DESCRIPTION OF THE TASK :: Print the records below word for word, beginning with the first line and ending once the line containing "We ran EAM (force" is printed.

[Opening MATERIAL FOR THE TASK section]

First-principles data

When VRu4Ge3 (I4/mmm) is calculated with r2SCAN (remark: doubtful), the spin polarization near EF is 61.59 %.

We ran GLLB-SC on CsSrBi (P4/nmm) (at 3 GPa) and found that its conduction-band effective mass is 0.21 m0.

We ran EAM (force field) on NiPtCu6 (P4/mmm) and found that its wavenumber of the lowest-lying optical phonon at the Brillouin zone centre (negative if imaginary) is 96.76 1/cm.

We ran PBEsol on CsCl-type LaSb (Pm-3m) and found that its atomic volume is 30 Å³ per atom. In experiments on LaSb (Fm-3m), the volume is 33.93 Å³/atom (diffraction).

When Pb5SnSe6 (P-3m1) (+3% uniaxial strain along [0001], other dimensions held) is calculated with SG4, the strain energy is 5.583 meV atom⁻¹ and the uniaxial stress (tension positive) is 2.156 GPa.

When Cs4Au2AsP (Amm2) (-0.8% uniaxial strain along [100]) is calculated with PBEsol, the conduction-band effective mass is 0.37 m0.

When Nb7Ru (I4/mmm) is calculated with PET-OMat-S (machine-learned potential), the atomic volume is 18 Å³ per atom.

When Ba3SrGe2O6 (P-3m1) is calculated with DD-RSH-CAM+SOC, the calculated bandgap energy is 3.9 eV.

We ran HSE06 on In3AlO (Pm-3m) and found that its calculated bandgap energy is 0.0 eV.

When NbCr3C4 (Pm-3m) (-1% biaxial strain in the (001) plane) is calculated with SCAN+rVV10, the calculated bandgap energy is 0.0 eV.

When Hf2ZrCo3 (P4/mmm) is calculated with MACE-MPA-0 (machine-learned potential) (remark: without LO-TO splitting), the ω_max(Γ) is 175 1/cm.

When H5NCl2 (Imm2) (+3.6% shear strain between [010] and [001]) is calculated with rev-vdW-DF2, the conduction-band effective mass is 0.46 m0.

When FeB-type MnB (-0.75% biaxial strain in the (010) plane) is calculated with r2SCAN, the net spin moment is 1.0 Bohr magnetons per atom. When unstrained MnB (Pnma) is measured, the saturation moment per atom is 0.96 μB (0 K).

We ran r²SCAN+D3(BJ) on C7H11NO4 (P21) (at 4 GPa) and found that its unit cell dimension a is 4.269 Å, its unit cell dimension b is 14.25 Å, its unit cell dimension c is 5.178 Å, its density ρ is 1.837 g cm⁻³, its average nearest-neighbour interatomic distance is 1.084 Å and its distance from nitrogen to the closest atom in its first coordination shell is 1.328 Å.

We ran rev-vdW-DF2 on BaNiPdP4 (I-4m2) (-1% uniaxial strain along [100]) and found that its density of states within about 0.2 eV of the Fermi energy is 0.361 states/eV per atom.

We ran PET-OMAD-S (machine-learned potential) on CaSn2S3 (I4/mmm) and found that its wavenumber of the lowest-lying optical phonon at the Brillouin zone centre (negative if imaginary) is 48.04 1/cm.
DFT results

When the reaction SiH3* → SiH2* + H* (decomposition of an adsorbed fragment; the group's H moves to a surface Si atom that is three or more bonds from its site, and its Si atom bonds to a surface Si atom that is two bonds from its site) at the two atoms of one dimer (Si-SiH3 and Si-H) on otherwise adsorbate-free Si(001)-(2×1) (2.36 nm² cell) is calculated with r2SCAN+rVV10 (remark: a bare dimer is flat rather than buckled in some state), the d_H-Si (new bond, final state) is 1.49 Å and the Si-Si bond length of the newly formed bond in the product is 2.41 Å.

First-principles data

- HfCuSiAs [P4/nmm, tetragonal], (102) slab: DFT-r2SCAN E_vac − EF 4.23 eV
Nb₇W (I4/mmm); HSEsol; theoretical band gap: 0.00 eV
Cu2MnSiS3Se (Cm), on the lattice of Cu2CdSiS3Se; PBEsol+SOC; magnetic moment: 0.62 μB per atom
SeS (P1), at 1.5 GPa; MGGAC; electron effective mass: 0.83 electron masses
HfTi₂Zn₂Al₂ (P2/m); r2SCAN+SOC; density of states within about 0.4 eV of the Fermi level: 0.673 states/eV per atom
PbMg₂Se₂Te (P3m1); PET-OMAD-S (machine-learned potential); bulk modulus: 53 GPa
K2CdCl2Br2 (I4/mmm); vdW-DF-cx; theoretical smallest direct gap: 2.913 eV
SiGe (P3̄m1); M06-SX; theoretical band gap: 0.98 eV; vs measured: Si0.5Ge0.5 (alloy, amorphous): optical gap = 1.45 eV (film, hydrogenated a-Si,Ge:H, about 50 at.% Ge, glow discharge, Tauc plot)
PbCd₆S₇ (R3m); r2SCAN (remark: doubtful); hole mass (harmonic mean over directions): 0.566 m_e
CoPtNiSi₃ (Pmm2), under uniaxial strain of -2.4% in the [100] direction; r2SCAN; longest distance from Si to its first shell of neighbours: 3.136 Å; mean transverse strain: 1.186 %
MnAu2Ga (Fm-3m); r2SCAN; formation energy: -0.24 eV per atom
Fr₃KBrCl₃ (Amm2); mBEEF; volume: 44.2 Å³ per atom
IrCo4Ag (P3m1); PBEsol; lowest optical phonon at the zone centre (negative if imaginary): 48.38 cm⁻¹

Calculations on F_O (next to 1 Ta) in Ta2VO6 (C2/m) (sublattice concentration 1/24) with PBEsol+DMFT yield a largest local d moment surviving at long times in the paramagnet of 2.968 Bohr magnetons and a maximum instantaneous local moment of a d shell of 3.036 Bohr magnetons.

Calculations on the CrIr4 (001) surface (I4/m) (film thickness 7.5 Å) with PBEsol+DMFT yield a largest local d moment surviving at long times in the paramagnet of 3.803 Bohr magnetons and a maximum instantaneous local moment of a d shell of 3.998 Bohr magnetons.

Calculations on the Ta2Mn3Si (10-10) surface (P63/mmc) (film thickness 4.2 Å) with PBEsol+DMFT yield a largest local d moment surviving at long times in the paramagnet of 2.848 Bohr magnetons and a maximum instantaneous local moment of a d shell of 3.177 Bohr magnetons.

Calculations on Ga_Zn in La2ZnCrO6 (R-3) (sublattice concentration 1/4) with PBEsol+DMFT yield a largest local d moment surviving at long times in the paramagnet of 2.884 Bohr magnetons and a maximum instantaneous local moment of a d shell of 3.065 Bohr magnetons.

DFT results

Q: What does DFT-HSE06 give for the monoclinic AgCuIn$_{2}$Te$_{2}$Se$_{2}$ (11$\bar{1}$) surface [C2, #5] (top layer Ag, then Te, from the bulk band edges)?
A: The IP is 5.39 eV.

Q: What does DFT-r2SCAN give for a neutral molybdenum monovacancy (V$_\text{Mo}$) in rhombohedral La$_{6}$MoO$_{12}$ [R$\bar{3}$, #148] (Mo-rich)?
A: The defect formation energy (no ionic relaxation) is 18.38 eV and the net moment change is 2 μB.

Task: estimate the DFT-HSE06 result for a substitutional tantalum impurity at the tungsten site (Ta$_\text{W}$) in triclinic Li$_{2}$W$_{2}$O$_{7}$ [P$\bar{1}$, #2] (site 2i at 0.19 0.95 0.84).
Answer: (+2/+1) CTL above the VBM 0.74 eV, (+2/+1) CTL below the CBM 4.37 eV, (+1/-1) CTL above the VBM 1.47 eV and (+1/-1) CTL below the CBM 3.64 eV

Q: What does DFT-HSE06 give for Sb vacancy in Sr2ZnSbP [P21/m] (remark: further charges may be stable)?
A: The (+2/+1) CTL above the VBM is 0.01 eV, the (+2/+1) CTL below the CBM is 0.98 eV, the (+1/0) CTL above the VBM is 0.96 eV and the (+1/0) CTL below the CBM is 0.03 eV.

Computed values

compound; functional; remark; ΔE_el for the reaction [eV]; Gibbs free energy of reaction at 200 °C and 1 bar partial pressure of each gas [eV]; Gibbs free energy of reaction at 300 °C and 1 bar partial pressure of each gas [eV]; Gibbs free energy of reaction at 400 °C and 1 bar partial pressure of each gas [eV]
the reaction Rh(CH2CHCHCH2)Cp(g) + 1/4 CH3OH(g) → Rh(s) + CpH(g) + CH2CHCHCH2(g) + 1/4 CO(g); r2SCAN+rVV10//rev-vdW-DF2; this method missed its lab check, putting depositions too far uphill; 0.44; -0.49; -0.67; -0.85
reaction IrCp(CO)2(g) + 1/2 CH3CH2OH(g) → Ir(s) + CpH(g) + 1/2 CH3CHO(g) + 2 CO(g); rev-vdW-DF2; this method missed its lab check, putting depositions too far uphill; 1.61; 0.03; -0.26; -0.55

First-principles data

formula  system  functional  remark  result
interstitial H near the interface of Si3N4 on the polar faces of Al0.25Ga0.75N  5.8 Å into the Al0.25Ga0.75N from interface 2, the N face, (000-1), of Al0.25Ga0.75N against Si3N4, bonded to 1 N at charge +1, bonded to 3 Al at charge -1  HSE06  one site in one model; a metastable level; the H stays a proton, with its electrons on the stack's own atoms; its depth differs with its charge; this method missed its lab check; includes rebonding  vertical transition level relative to the valence band maximum of Al0.25Ga0.75N, q = -1 → 0 0.78 eV; energy gained by relaxing the defect in charge state 0 from the geometry of charge state -1 1.08 eV; offset ΔQ of the potential energy minima in the configuration coordinate diagram, 0/-1 5.8 amu^½ Å
near-interface H interstitial at Al2O3 on Al0.25Ga0.75N(0001)  1.4 Å into the amorphous Al2O3 from interface 1, the Ga face, (0001), of Al0.25Ga0.75N against Al2O3, bonded to 1 H at charge +1, bonded to 1 Al + 1 Ga at charge -1  HSE06  one site in one model; a metastable level; the defect moves or rebonds away from this site; this method missed its lab check  vertical transition level relative to the valence band maximum of Al0.25Ga0.75N, q = 0 → +1 1.84 eV; energy gained by relaxing the defect in charge state +1 from the geometry of charge state 0 1.38 eV; offset ΔQ of the potential energy minima in the configuration coordinate diagram, +1/0 4.1 amu^½ Å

Calculated properties

CsCl-type TlBr in Pm-3m; SCAN (remark: doubtful: it includes the strain energy of another functional's geometry); heat of formation: -1.00 eV atom⁻¹; vs measured: formation enthalpy -41.2 kcal/mol (298 K)
ScYO₃ in P3m1, under 10 GPa pressure; B3PW91; computed bandgap energy: 5.77 eV; vs measured: ScYO3 (amorphous): band gap 6.0 eV (film)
B-doped wurtzite Al0.75Sc0.25N with B on 2.08% of cation sites, stress-free, one quasi-random Al35Sc12BN48 cell, uniform polarization reversal through the layered hexagonal structure | r²SCAN+rVV10 | average volume per cation in the transition-state structure: 21.18 Å^3 | c/a ratio at the transition state: 1.294 | calculated band-gap energy (at the transition state): 2.20 eV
DFT results

Pt2NiZn (I4/mmm), (100) surface, 5.8 Å film / WC / net magnetization 0.2 μ_B/atom
In3Al2PSb4 (R3m, #160), (11-20)-oriented surface, 8.8 Å film / r²SCAN / CBM depth below vacuum 3.9 eV
Ta12Sn3Au (Fm-3, #202) / PET-MAD-S 1.6 (machine-learned potential) / formation enthalpy -0.1 eV per atom
NaCl-type InAs / HSE06 / DOS within ~0.2 eV of EF 0.494 states/eV per atom / mean Fermi speed 8.721 10⁵ m/s
Ag2CdSiS3Se (Cm, #8), (010)-oriented surface, 15.7 Å film / WC / calculated smallest valence-to-conduction band gap at the same k-point 1.303 eV
LiFeHf2O6 (R3, #146) / MACE-MPA-0 (machine-learned potential) / B0 125 GPa
Cd3Mg2ZnSe5Te (Cm, #8) / HSE06 / cell volume per atom 28 Å³/atom
Au12Ag3Al (P4/mmm, #123), mercury-on-gold substitution (site 2 of 5), 1 in 24 / r²SCAN / DOS within ~0.4 eV of EF 0.280 states/eV per atom
MgZn2Se2Te (P3m1, #156), bismuth-on-selenium substitution (site 4 of 4), 1 in 12 / LC-ωPBE (remark: doubtful: the run may have ended in a false, metastable or unconverged electronic or spin state) / calculated widest DOS gap near the Fermi level EF 2.449 eV / calculated E_LUMO − E_HOMO 0.000 eV / total magnetic moment per cell 0.000 Bohr magnetons / maximum site-projected spin moment 0.000 Bohr magnetons
Zr4CoAg (P4/mcc, #124) / PBEsol / B0 118 GPa
NaAuO2 (Cmcm, #63), neutral gold vacancy, 48-atom cell / vdW-DF2 / calculated widest DOS gap near the Fermi level EF 0.845 eV / calculated E_LUMO − E_HOMO 0.000 eV
Y3LuN2Bi2 (Imma) / MACE-MPA-0 (machine-learned potential) / polycrystalline shear wave velocity 1.996 km s⁻¹ / elastic Debye temperature θD 233.5 K
GaCl (C2/m, #12), sheet, 3 layers / LDA / IP 4.9 eV
ZrAgAl, (001) film, about 11 Å thick (on the ordered crystal's own axes), with Hg for the outermost Ag / r²SCAN / WF 4.3 eV
V2TiO5 (Cmcm, #63), (001)-oriented surface, 14.6 Å film / r²SCAN / IP 3.9 eV
Sc2Ni3Ge (P6_3/mmc, #194) / PET-OMat-S (machine-learned potential) / B0 132 GPa
TlIn3Sc4O8 (Pm, #6) / PBEsol / electron band mass 0.48 m₀
ZrMo2VS8 (Pmm2, #25), chlorine-on-sulfur substitution (next to 2 Mo and 1 V), 1 in 16 / HSE06+D3(BJ) / DOS within ~0.4 eV of EF 0.247 states/eV per atom
KZnP, (11-20) film, about 8 Å thick, with Na for the outermost K / HSE06 / calculated smallest valence-to-conduction band gap at the same k-point 2.268 eV
IrSn2 (Fm-3m, #225), germanium-on-tin substitution, 12.5% Ge / PBEsol / DOS within ~0.4 eV of EF 0.439 states/eV per atom
BaCuPS4 (I-4, #82) / r²SCAN / electron band mass 1.56 m₀
LaPtPdAl2 (P4/nmm, #129), (100)-oriented surface, 6.5 Å film / PBEsol / WF 3.9 eV
Sc4Ru3Co (I4/mmm, #139) / r²SCAN+rVV10 / DOS within ~0.2 eV of EF 0.697 states/eV per atom
RbMnO2 (P-1, #2), nitrogen-on-oxygen substitution (site 4 of 6), 1 in 12 / r²SCAN+rVV10 (remark: not the ground state) / ΔE_sub 3.4 eV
Simulation summary

Mg₃Pt₅B (#26) was studied in r2SCAN, where its shear modulus equals 57 GPa and its Young's modulus equals 154 GPa.
LiPa₃O₈ (#221) was studied in r2SCAN, where its electronic permittivity by r2SCAN equals 5.37.
TaTe₂ (#139) was studied in r2SCAN, where its shear modulus equals 21 GPa and its Young's modulus equals 54 GPa.
CaIr2B2 (Fddd) was studied in r2SCAN+rVV10, where its density equals 10.18 g/cm³, its energy above competing phases equals -91 meV/atom, its cohesive energy equals 6.72 eV/atom and its states at Fermi level equals 0.14 per eV per atom.
Within r2SCAN+rVV10, NaInTe2 (I4/mcm) is found to have a net moment of 0.00 μB per atom.
KNa₃B₃C₂₁ (#8) was studied in r2SCAN, where its net moment equals 0.00 μB per atom.
LaAlN₂ (#33) was studied in r2SCAN, where its volume equals 15.0 Å³ per atom.
Within r2SCAN, Li₂MgZr₂N₄ (#166) is found to have an energy of formation of -1.44 eV per atom.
Within r²SCANh, Na2 S6 Sn2 Zn1 [Fdd2] is found to have an average volume per atom of 26 Å3/atom. When it is measured, the volume is 25.28 Å³/atom (293 K, diffraction).

Within revTPSS, 2H-gallium monosulfide (remark: it relaxed far from the starting structure) is found to have a calculated direct band gap of 2.77 eV. In experiments on GaS (P63/mmc), the smallest direct gap is 2.8 eV (298 K, approximate one-photon absorption edge).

Simulation summary

Formula & Symmetry & Case & Method & Result & experiment \\
\hline
(110)-oriented WMoGe2Si2 surface & C2/m, monoclinic & 12.0-Å-thick slab & r2SCAN & calculated band gap 0.00 eV & - \\
C14 SrMg2 & - & - & PET-MAD-S 1.6 (machine-learned potential) & V/N 32.2 Å3/atom & volume = 31.40 Å³/atom (diffraction) \\
rhombohedral BaTiO3 & R3m, rhombohedral & indium at the titanium position, In doping level: 25% & PBEsol & length of lattice vector a 5.744 Å; cell length c 7.046 Å; average nearest-neighbor distance at the 3-coordinate dopant site 2.151 Å; change in average atomic volume 4.414 % & - \\
(110)-oriented thortveitite-type Sc2Si2O7 surface & - & 10.2-Å-thick slab & LDA & electron affinity (EA) 3.47 eV & - \\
{"formula": "Al3GaN2As2", "sg": "Amm2", "xc": "PET-OMAD-S (machine-learned potential)", "V/N [Å3/atom]": 15.9}
{"formula": "GePb3", "sg": "I-42d", "xc": "LAK", "DOS near E_F (about ±0.2 eV) [states/eV per atom]": 0.245}
{"formula": "BaMgGa", "sg": "P4/nmm", "case": "lattice fixed to that of BaMgSi", "xc": "r²SCAN", "mean nearest-neighbor separation [Å]": 3.034, "mean bond length between the Ga site and its 4 nearest neighbours [Å]": 2.814}
{"formula": "rhombohedral potassium iodate", "xc": "PET-OMAD-S (machine-learned potential)", "remark": "without LO-TO splitting", "highest phonon wavenumber at q = 0 (without LO–TO splitting) [cm^-1]": 633}
{"formula": "Cu2HgSnTe4", "sg": "I-42m", "case": "+1.5% shear strain between [110] and [001]", "xc": "r²SCAN", "mean nearest-neighbor separation [Å]": 2.641, "shortest Hg–neighbor distance in the first coordination shell [Å]": 2.847, "longest Hg bond length in the first coordination shell [Å]": 2.848}
{"formula": "MgY2Ag", "sg": "P4/mmm", "xc": "r²SCAN", "remark": "without LO-TO splitting", "highest phonon wavenumber at q = 0 (without LO–TO splitting) [cm^-1]": 226}
{"formula": "Be2Si2P3As", "sg": "C2", "xc": "PBEsol", "formation energy per atom [eV atom⁻¹]": -0.33}
{"formula": "Pb2CdSn3Te6", "sg": "C2/m", "xc": "HSE06", "formation energy per atom [eV atom⁻¹]": -0.35}
{"formula": "Na2TiTeO6", "sg": "R-3", "xc": "MACE-MPA-0 (machine-learned potential)", "bulk modulus B_0 [GPa]": 138}
{"formula": "Hg2GeTe4", "sg": "I-4", "case": "+2.25% shear strain between [001] and [100]", "xc": "PBEsol", "strain energy [meV/atom]": 0.917, "shearing stress (τ) [GPa]": 0.416}
{"formula": "Pb2CaAsBr2Cl", "sg": "P4/mmm", "xc": "LAK", "DOS near E_F (about ±0.2 eV) [states/eV per atom]": 0.053}
{"formula": "Ta3NbPd8", "sg": "C2/m", "xc": "revTPSS", "remark": "doubtful: it includes the strain energy of another functional's geometry", "enthalpy of mixing ΔH_mix from the Immm end members TaPd2 and NbPd2 [meV/atom]": 0.123}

DFT results

When the (101) surface of Ba3In2As4 (space group C2/c) is calculated with the study of adsorption in HSE06+D4 (starting from r²SCAN+rVV10's structures), the adsorption energy of S by HSE06+D4 is -0.83 eV. We ran the study of adsorption in HSE06+D4 (starting from r²SCAN+rVV10's structures) on the (100) surface plane of RaTe (space group Fm-3m, no. 225) and found that its adsorption energy of S by HSE06+D4 is 0.16 eV. We ran the study of adsorption in HSE06+D4 (starting from r²SCAN+rVV10's structures) on the (110) surface of TlIn7P8 (space group P-42m) and found that its adsorption energy of S by HSE06+D4 is -0.36 eV.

1. alpha-quartz SiO2 [P3221], Nb_Si defect: DD-RSH-CAM (remark: this method missed its lab check) highest stable charge state 1 e
2. monoclinic HfO2, Ni_i defect: HSE (remark: a lower state may be missing; a further charge may be stable; this method missed its lab check) highest stable charge state 3 e, lowest charge state that is stable 0.00 e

First-principles data

At the r²SCAN level, Sr₃Mg₃In₈ (Immm, no. 71) shows an absorption of a small sphere in water (400 to 700 nm) of 12 μm²/μm³ and an absorption of a small sphere in water (700 to 1350 nm) of 4.3 μm²/μm³.
At the r²SCAN level, D019 Co₃Pt (P6₃/mmc, no. 194) shows an absorption of a small sphere in water (400 to 700 nm) of 10 μm²/μm³ and an absorption of a small sphere in water (700 to 1350 nm) of 3.4 μm²/μm³.
According to r²SCAN, MgFeCoP₂ (I4̄m2, no. 119) has an absorption of a small sphere in water (400 to 700 nm) of 17 μm²/μm³ and an absorption of a small sphere in water (700 to 1350 nm) of 5.2 μm²/μm³.
According to r²SCAN, Ba₂Mg₃AuSn₄ (P4̄m2, no. 115) has an absorption of a small sphere in water (400 to 700 nm) of 14 μm²/μm³ and an absorption of a small sphere in water (700 to 1350 nm) of 8.5 μm²/μm³.
According to r²SCAN, BiCuSnS4 (Imma) has an absorption of a small sphere in water (400 to 700 nm) of 5.3 μm²/μm³ and an absorption of a small sphere in water (700 to 1350 nm) of 3.3 μm²/μm³.
According to r²SCAN, ZrAuGaAl (Pmmm) has an absorption of a small sphere in water (400 to 700 nm) of 13 μm²/μm³ and an absorption of a small sphere in water (700 to 1350 nm) of 6.5 μm²/μm³.
At the r²SCAN level, SrMgRh (P6̄2m, no. 189) shows an absorption of a small sphere in water (400 to 700 nm) of 21 μm²/μm³ and an absorption of a small sphere in water (700 to 1350 nm) of 5.4 μm²/μm³.
At the r2SCAN+rVV10 level, La₄RhIrTe₂ (P2/m, no. 10) shows an absorption of a small sphere in water (400 to 700 nm) of 9.5 μm²/μm³ and an absorption of a small sphere in water (700 to 1350 nm) of 6.9 μm²/μm³.
At the r²SCAN level, LaPdPt₂ (R3̄m, no. 166) shows an absorption of a small sphere in water (400 to 700 nm) of 14 μm²/μm³ and an absorption of a small sphere in water (700 to 1350 nm) of 4.2 μm²/μm³.
At the r²SCAN level, La3Ir2Cu2Si4 (Immm) shows an absorption of a small sphere in water (400 to 700 nm) of 16 μm²/μm³ and an absorption of a small sphere in water (700 to 1350 nm) of 6.1 μm²/μm³.
According to r²SCAN, ZrSb2 (I4/mcm) has an absorption of a small sphere in water (400 to 700 nm) of 9.1 μm²/μm³ and an absorption of a small sphere in water (700 to 1350 nm) of 2.4 μm²/μm³.
At the r²SCAN level, KCuScS₃ (P2₁/m, no. 11) shows an absorption of a small sphere in water (400 to 700 nm) of 6.4 μm²/μm³ and an absorption of a small sphere in water (700 to 1350 nm) of 9.9 μm²/μm³.
At the r²SCAN level, Sc₂Pd₆Pt (Fmmm, no. 69) shows an absorption of a small sphere in water (400 to 700 nm) of 13 μm²/μm³ and an absorption of a small sphere in water (700 to 1350 nm) of 5.7 μm²/μm³.
At the r²SCAN level, Sc3ZnO (P63/m) shows an absorption of a small sphere in water (400 to 700 nm) of 20 μm²/μm³ and an absorption of a small sphere in water (700 to 1350 nm) of 7.0 μm²/μm³.
At the r²SCAN level, Pd6Pt2Bi (C2/m) shows an absorption of a small sphere in water (400 to 700 nm) of 15 μm²/μm³ and an absorption of a small sphere in water (700 to 1350 nm) of 3.6 μm²/μm³.
According to r²SCAN, Mg5Ag (Cm) has an absorption of a small sphere in water (400 to 700 nm) of 5.5 μm²/μm³ and an absorption of a small sphere in water (700 to 1350 nm) of 1.6 μm²/μm³.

{"compound": "MgAl2GeN4", "space_group": "I-42m", "method": "strained cells' stresses (r²SCAN)", "P-wave modulus M as provided to AMSET [GPa]": 336}
{"compound": "orthorhombic ZrGeTe4", "space_group": "No. 36", "method": "strained cells' stresses (r²SCAN+rVV10)", "P-wave modulus M as provided to AMSET [GPa]": 55}
{"compound": "trigonal tungsten sulfoselenide", "space_group": "No. 164", "method": "strained cells' stresses (r²SCAN+rVV10)", "P-wave modulus M as provided to AMSET [GPa]": 110}
{"compound": "trigonal Pb2Bi2Te4S", "space_group": "No. 164", "method": "strained cells' stresses (r²SCAN+rVV10)", "P-wave modulus M as provided to AMSET [GPa]": 63}
{"compound": "tetragonal LaCdAsO", "space_group": "No. 129", "method": "strained cells' stresses (r²SCAN)", "P-wave modulus M as provided to AMSET [GPa]": 119}
{"compound": "cadmium tin phosphide chalcopyrite", "method": "strained cells' stresses (r²SCAN)", "P-wave modulus M as provided to AMSET [GPa]": 107}
{"compound": "BaIn2Sb4", "space_group": "Pnma", "method": "strained cells' stresses (r²SCAN)", "P-wave modulus M as provided to AMSET [GPa]": 61}
{"compound": "monoclinic Mg2HgTe3", "space_group": "No. 9", "method": "strained cells' stresses (r²SCAN+rVV10)", "P-wave modulus M as provided to AMSET [GPa]": 57}
{"compound": "monoclinic Cs3Bi7Se12", "space_group": "No. 8", "method": "strained cells' stresses (r²SCAN)", "P-wave modulus M as provided to AMSET [GPa]": 49}
{"compound": "orthorhombic caesium telluride", "space_group": "No. 62", "method": "strained cells' stresses (r²SCAN)", "P-wave modulus M as provided to AMSET [GPa]": 16}
{"compound": "monoclinic Cd4SiSe6", "space_group": "No. 9", "method": "strained cells' stresses (r²SCAN+rVV10)", "P-wave modulus M as provided to AMSET [GPa]": 64}
{"compound": "4H-zinc sulphide", "method": "strained cells' stresses (r²SCAN)", "P-wave modulus M as provided to AMSET [GPa]": 126}
{"compound": "LiCuO", "space_group": "I4/mmm", "system": "temperature: 300, carriers: holes, doping: 19", "method": "r2SCAN", "P-wave modulus M as provided to AMSET [GPa]": 128}
{"compound": "monoclinic CsIn5S8", "space_group": "No. 12", "method": "strained cells' stresses (r²SCAN+rVV10)", "P-wave modulus M as provided to AMSET [GPa]": 72}
{"compound": "tetragonal BeZnSi2P4", "space_group": "No. 82", "system": "temperature: 600, bands: hse06, carriers: holes, doping: 19", "method": "strained cells' stresses (r²SCAN)", "P-wave modulus M as provided to AMSET [GPa]": 186}
{"compound": "tetragonal ordered Mg0.75Hg0.25Te", "space_group": "No. 121", "system": "temperature: 900, bands: hse06, carriers: holes, doping: 19", "method": "strained cells' stresses (r²SCAN+rVV10)", "P-wave modulus M as provided to AMSET [GPa]": 57}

[Closing MATERIAL FOR THE TASK section]

ANSWER FOR THIS EXERCISE ::
First-principles data

When VRu4Ge3 (I4/mmm) is calculated with r2SCAN (remark: doubtful), the spin polarization near EF is 61.59 %.

We ran GLLB-SC on CsSrBi (P4/nmm) (at 3 GPa) and found that its conduction-band effective mass is 0.21 m0.

We ran EAM (force field) on NiPtCu6 (P4/mmm) and found that its wavenumber of the lowest-lying optical phonon at the Brillouin zone centre (negative if imaginary) is 96.76 1/cm.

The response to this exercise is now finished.